#### Work required
Transcribe the entire listing, keeping each word as it is.

#### Collected data
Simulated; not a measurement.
{"formula": "Mg8Rh2Ga", "space_group": "C2/m", "property": "plasma frequency and Fermi velocity", "method": {"name": "r²SCAN", "program": "The DFT code and BoltzTraP2 26.3.1", "known_error": "In our tests on 28 metals, its plasma frequencies missed the measured ones by 13% in the median and were mostly too high, most of all in the magnets Fe and FeSn, at 1.7 and 2.6 times the measured."}, "notes": ["BoltzTraP2 interpolated the bands from 783 irreducible k-points. The sums over the Fermi surface are at 300 K, without spin–orbit coupling. The plasma frequency is Drude's, unscreened. All electrons are taken to have one mean free path λ, which isn't calculated. Correlations that make electrons heavier are left out."], "structure": {"cell": {"a": 14.424, "b": 4.466, "c": 6.802, "beta": 113.11}, "sites": [["Mg", "4i", 0.1204, 0, 0.4562], ["Mg", "4i", 0.1776, 0, 0.9223], ["Mg", "4i", 0.3348, 0, 0.7677], ["Mg", "4i", 0.4638, 0, 0.2681], ["Rh", "4i", 0.2941, 0, 0.3451], ["Ga", "2a", 0, 0, 0]], "relaxed_in": "r²SCAN", "starting_structure": "a calculated one from the Alexandria database"}, "values": {"plasma_frequency_eV": 3.89, "rms_fermi_velocity_1e5_m_per_s": 5.8, "resistivity_times_mean_free_path_1e-16_ohm_m2": 20.4, "lowest_plasma_frequency_eV": 3.5, "highest_plasma_frequency_eV": 4.14, "resistivity_times_mean_free_path_along_best_axis_1e-16_ohm_m2": 18.5, "resistivity_times_mean_free_path_along_worst_axis_1e-16_ohm_m2": 24.1}, "ground_state": {"method": "r²SCAN", "program": "dft", "energy_above_hull_meV_per_atom": 49, "magnetic_order": "none"}, "notes_on_the_results": {"notes": ["The plasma frequency is 4.14 eV along b, 4.01 at 12° from the normal to the ab plane and 3.50 at 12° from a, with a root mean square of 3.89. On their own k-mesh, these sums have 0.32 states per eV and atom at the Fermi level.", "The resistivity times λ is 18.5 × 10⁻¹⁶ Ω m² along b, 19.4 at 8° from the normal to the ab plane and 24.1 at 8° from a, with a harmonic mean of 20.4."]}, "run_times": {"this_property": ["r²SCAN single point with band energies, 5 runs (11 atoms, 243 k-points): from 11 s (bands at 112 k-points) to 26 s (bands at 783 k-points) on 16 vCPUs (AMD EPYC), summing to 78 s.", "BoltzTraP2, band interpolation and Boltzmann transport, 3 runs (11 atoms, 6 bands): from 6 s (112 irreducible k-points) to 10 s (282 irreducible k-points) on 4 vCPUs (AMD EPYC), summing to 25 s.", "Together these used 22 vCPU-minutes."]}}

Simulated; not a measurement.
{"formula": "BaZn2Si2O7", "space_group": "Cmcm", "property": "spin–orbit splittings at the band edges", "method": {"name": "r²SCAN with spin–orbit coupling", "program": "dft", "known_error": "In our tests on 11 semiconductors with no atom heavier than tellurium, r²SCAN's split-off energies were typically 5% under the measured ones (in Carrier and Wei, arXiv:cond-mat/0403409), while its gaps are usually too narrow, and its spin splittings have had only one test against measurement (Sakano et al., arXiv:1205.3005)."}, "notes": ["The bands, and so the gap, were made self-consistent with spin–orbit coupling, with no atom moved.", "The crystal has an inversion, which with time reversal keeps every level twofold, so no band's spins are split.", "Coordinates of k are in the reciprocal axes of the conventional cell.", "The remaining notes are on the crystal's structure and ground state.", "The gap in r²SCAN is typically 20 to 30% too narrow, by our tests."], "values": {"r²SCAN_gap_without_the_coupling_eV": 4.02, "r²SCAN_gap_with_the_coupling_eV": 4.02, "valence_top_at": "zone-boundary point k = (1, 0, 0)", "conduction_bottom_at": "Γ", "valence_spin_splitting_meV": 0, "valence_spin_splitting_coefficient_α_eV_Å": 0, "conduction_spin_splitting_meV": 0, "conduction_spin_splitting_coefficient_α_eV_Å": 0}, "structure": {"cell": {"a": 12.96, "b": 7.838, "c": 6.625}, "sites": [["Ba", "4c", 0, 0.2335, 0.25], ["Zn", "8e", 0.2747, 0, 0], ["Si", "8g", 0.1187, 0.7962, 0.25], ["O", "4c", 0, 0.8811, 0.25], ["O", "8g", 0.1929, 0.9663, 0.25], ["O", "16h", 0.1317, 0.3104, 0.5445]], "relaxed_in": "r²SCAN", "starting_structure": "a calculated one from the Materials Project"}, "ground_state": {"method": "r²SCAN", "program": "dft", "energy_above_hull_meV_per_atom": 0, "magnetic_order": "none"}, "notes_on_the_results": {"notes": ["Without the coupling, neither edge is a threefold level that lies clear of the other bands, so no split-off energy is given.", "The remaining notes are on the crystal's structure and ground state.", "The crystal's relaxation began in space group Cmc2_1 with 24 atoms in the primitive cell, and ended within 0.03 Å of the higher symmetry of space group Cmcm."]}, "run_times": {"this_property": ["r²SCAN+SOC single point with band energies (24 atoms, 36 k-points, with a search for the band edges): 5.7 min on 16 vCPUs (AMD EPYC)."]}}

#### Response to this exercise
Simulated; not a measurement.
{"formula": "Mg8Rh2Ga", "space_group": "C2/m", "property": "plasma frequency and Fermi velocity", "method": {"name": "r²SCAN", "program": "The DFT code and BoltzTraP2 26.3.1", "known_error": "In our tests on 28 metals, its plasma frequencies missed the measured ones by 13% in the median and were mostly too high, most of all in the magnets Fe and FeSn, at 1.7 and 2.6 times the measured."}, "notes": ["BoltzTraP2 interpolated the bands from 783 irreducible k-points. The sums over the Fermi surface are at 300 K, without spin–orbit coupling. The plasma frequency is Drude's, unscreened. All electrons are taken to have one mean free path λ, which isn't calculated. Correlations that make electrons heavier are left out."], "structure": {"cell": {"a": 14.424, "b": 4.466, "c": 6.802, "beta": 113.11}, "sites": [["Mg", "4i", 0.1204, 0, 0.4562], ["Mg", "4i", 0.1776, 0, 0.9223], ["Mg", "4i", 0.3348, 0, 0.7677], ["Mg", "4i", 0.4638, 0, 0.2681], ["Rh", "4i", 0.2941, 0, 0.3451], ["Ga", "2a", 0, 0, 0]], "relaxed_in": "r²SCAN", "starting_structure": "a calculated one from the Alexandria database"}, "values": {"plasma_frequency_eV": 3.89, "rms_fermi_velocity_1e5_m_per_s": 5.8, "resistivity_times_mean_free_path_1e-16_ohm_m2": 20.4, "lowest_plasma_frequency_eV": 3.5, "highest_plasma_frequency_eV": 4.14, "resistivity_times_mean_free_path_along_best_axis_1e-16_ohm_m2": 18.5, "resistivity_times_mean_free_path_along_worst_axis_1e-16_ohm_m2": 24.1}, "ground_state": {"method": "r²SCAN", "program": "dft", "energy_above_hull_meV_per_atom": 49, "magnetic_order": "none"}, "notes_on_the_results": {"notes": ["The plasma frequency is 4.14 eV along b, 4.01 at 12° from the normal to the ab plane and 3.50 at 12° from a, with a root mean square of 3.89. On their own k-mesh, these sums have 0.32 states per eV and atom at the Fermi level.", "The resistivity times λ is 18.5 × 10⁻¹⁶ Ω m² along b, 19.4 at 8° from the normal to the ab plane and 24.1 at 8° from a, with a harmonic mean of 20.4."]}, "run_times": {"this_property": ["r²SCAN single point with band energies, 5 runs (11 atoms, 243 k-points): from 11 s (bands at 112 k-points) to 26 s (bands at 783 k-points) on 16 vCPUs (AMD EPYC), summing to 78 s.", "BoltzTraP2, band interpolation and Boltzmann transport, 3 runs (11 atoms, 6 bands): from 6 s (112 irreducible k-points) to 10 s (282 irreducible k-points) on 4 vCPUs (AMD EPYC), summing to 25 s.", "Together these used 22 vCPU-minutes."]}}

Simulated; not a measurement.
{"formula": "BaZn2Si2O7", "space_group": "Cmcm", "property": "spin–orbit splittings at the band edges", "method": {"name": "r²SCAN with spin–orbit coupling", "program": "dft", "known_error": "In our tests on 11 semiconductors with no atom heavier than tellurium, r²SCAN's split-off energies were typically 5% under the measured ones (in Carrier and Wei, arXiv:cond-mat/0403409), while its gaps are usually too narrow, and its spin splittings have had only one test against measurement (Sakano et al., arXiv:1205.3005)."}, "notes": ["The bands, and so the gap, were made self-consistent with spin–orbit coupling, with no atom moved.", "The crystal has an inversion, which with time reversal keeps every level twofold, so no band's spins are split.", "Coordinates of k are in the reciprocal axes of the conventional cell.", "The remaining notes are on the crystal's structure and ground state.", "The gap in r²SCAN is typically 20 to 30% too narrow, by our tests."], "values": {"r²SCAN_gap_without_the_coupling_eV": 4.02, "r²SCAN_gap_with_the_coupling_eV": 4.02, "valence_top_at": "zone-boundary point k = (1, 0, 0)", "conduction_bottom_at": "Γ", "valence_spin_splitting_meV": 0, "valence_spin_splitting_coefficient_α_eV_Å": 0, "conduction_spin_splitting_meV": 0, "conduction_spin_splitting_coefficient_α_eV_Å": 0}, "structure": {"cell": {"a": 12.96, "b": 7.838, "c": 6.625}, "sites": [["Ba", "4c", 0, 0.2335, 0.25], ["Zn", "8e", 0.2747, 0, 0], ["Si", "8g", 0.1187, 0.7962, 0.25], ["O", "4c", 0, 0.8811, 0.25], ["O", "8g", 0.1929, 0.9663, 0.25], ["O", "16h", 0.1317, 0.3104, 0.5445]], "relaxed_in": "r²SCAN", "starting_structure": "a calculated one from the Materials Project"}, "ground_state": {"method": "r²SCAN", "program": "dft", "energy_above_hull_meV_per_atom": 0, "magnetic_order": "none"}, "notes_on_the_results": {"notes": ["Without the coupling, neither edge is a threefold level that lies clear of the other bands, so no split-off energy is given.", "The remaining notes are on the crystal's structure and ground state.", "The crystal's relaxation began in space group Cmc2_1 with 24 atoms in the primitive cell, and ended within 0.03 Å of the higher symmetry of space group Cmcm."]}, "run_times": {"this_property": ["r²SCAN+SOC single point with band energies (24 atoms, 36 k-points, with a search for the band edges): 5.7 min on 16 vCPUs (AMD EPYC)."]}}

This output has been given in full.